LONDON, Mar 12: A member of the government resigned today in protest against plans to renew Britain's nuclear arsenal and Prime Minister Tony Blair fought to quell a growing rebellion in his party over the issue.

''I am confirming that I have resigned from the government with a heavy heart but a clear conscience,'' Nigel Griffiths, deputy leader of the lower house of parliament, told BBC News 24 television after handing in his resignation letter.

Several ministerial aides may join Griffiths in quitting over plans to replace Britain's Trident nuclear-armed submarines with a new system costing up to 20 billion pounds, according to British newspapers.

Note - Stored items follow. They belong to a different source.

Relaxed structures: Ibam Ti6Ge5(110) on Fm-3m ZrN(100)

2 cells of Ti6Ge5(110) on 9 of ZrN(100), with [1-11] along [011]; the film is strained by +1.6% and −4.0% in the plane and +0.8% along its normal. The learned potential PET-MAD placed the film on the substrate, for up to three pairs of terminations. DFT then relaxed up to 6 Å on each side of the interface, with the rest of the substrate held and the rest of the film rigid, and the same atoms of each slab alone.

The interface (40 Ge, 54 N, 48 Ti and 54 Zr atoms), relaxed in r2SCAN+rVV10:
196
Lattice="-9.716 0 0 -3.2387 -9.716 0 0 0 40.96" pbc="T T F"
N -12.95 -9.715 6.782
N -9.712 -9.715 6.782
N -6.473 -9.715 6.782
N -9.712 -6.476 6.782
N -6.473 -6.476 6.782
N -3.234 -6.476 6.782
N -9.712 -3.237 6.782
N -6.473 -3.237 6.782
N -3.234 -3.237 6.782
Zr -11.334 -8.096 6.986
Zr -8.095 -8.096 6.986
Zr -4.856 -8.096 6.986
Zr -11.334 -4.857 6.986
Zr -8.095 -4.857 6.986
Zr -4.856 -4.857 6.986
Zr -8.095 -1.619 6.986
Zr -4.856 -1.619 6.986
Zr -1.618 -1.619 6.986
N -11.333 -8.097 9.137
N -8.095 -8.097 9.137
N -4.856 -8.097 9.137
N -11.333 -4.859 9.137
N -8.095 -4.859 9.137
N -4.856 -4.859 9.137
N -8.095 -1.62 9.137
N -4.856 -1.62 9.137
N -1.617 -1.62 9.137
Zr -9.716 -6.479 9.17
Zr -6.478 -6.479 9.17
Zr -3.239 -6.479 9.17
Zr -9.716 -3.24 9.17
Zr -6.478 -3.24 9.17
Zr -3.239 -3.24 9.17
Zr -6.478 -0.001 9.17
Zr -3.239 -0.001 9.17
Zr 0 -0.001 9.17
Zr -11.335 -8.097 11.447
Zr -8.097 -8.097 11.447
Zr -4.858 -8.097 11.447
N -9.716 -6.477 11.447
N -6.477 -6.477 11.447
N -3.239 -6.477 11.447
Zr -8.097 -4.858 11.447
Zr -4.858 -4.858 11.447
Zr -1.619 -4.858 11.447
N -9.716 -3.239 11.447
N -6.477 -3.239 11.447
N -3.239 -3.239 11.447
Zr -8.097 -1.619 11.447
Zr -4.858 -1.619 11.447
Zr -1.619 -1.619 11.447
N -6.477 0 11.447
N -3.239 0 11.447
N 0 0 11.447
N -11.335 -8.097 13.737
N -8.097 -8.097 13.737
N -4.858 -8.097 13.737
Zr -9.716 -6.477 13.737
Zr -6.477 -6.477 13.737
Zr -3.239 -6.477 13.737
N -8.097 -4.858 13.737
N -4.858 -4.858 13.737
N -1.619 -4.858 13.737
Zr -9.716 -3.239 13.737
Zr -6.477 -3.239 13.737
Zr -3.239 -3.239 13.737
N -8.097 -1.619 13.737
N -4.858 -1.619 13.737
N -1.619 -1.619 13.737
Zr -6.477 0 13.737
Zr -3.239 0 13.737
Zr 0 0 13.737
N -9.716 -9.715 16.036
Zr -11.322 -8.091 16.047
Zr -8.087 -8.073 15.989
Zr -8.115 -4.869 16.043
Zr -1.629 -4.885 15.983
N -9.716 -3.24 16.035
N -6.478 -3.243 16.045
Zr -8.101 -1.615 16.046
Zr -4.84 -1.613 16.017
Zr -1.633 -1.623 16.025
N -6.471 -9.71 16.069
N -3.239 -9.714 16.073
Zr -4.867 -8.09 16.074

Parliament is set to vote on the plan on Wednesday and the rebellion in the ruling Labour Party is such that Blair will have to rely on support from the opposition Conservatives to push through the proposal.

Blair, due to step down in a few months after a decade in office, firmly asserts the need for Britain to retain nuclear weapons, arguing that new threats from Iran, North Korea or nuclear terrorists make it dangerous to abandon the deterrent.

But a deep hostility to nuclear weapons runs through the Labour Party, which espoused unilateral nuclear disarmament until the late 1980s.

Many Labour legislators think they are being rushed into a decision before Blair resigns, that there is no longer any justification for nuclear defences in a post-Cold War world and that the huge cost could be better spent elsewhere.

Almost two-thirds of Labour lawmakers who took part in a poll released yesterday opposed the plan.

Griffiths, 51, a member of parliament for Edinburgh for 20 years, said he would give the reasons for his resignation later in a statement to parliament.

Blair's office said only that it had received Griffiths's letter and would ''acknowledge it in due course''.

Blair has a majority of 67 in the 646-seat lower house, according to the parliamentary website, and must depend on support from the Conservatives -- most of whom favour updating Britain's nuclear arsenal -- to pass the plan.

Reliance on Conservative votes on a key defence issue would be another sign of Blair's crumbling authority, analysts say.

The new submarines would enable Britain to keep a nuclear arsenal into the 2050s, replacing existing nuclear submarines which are due to go out of service in around 2024.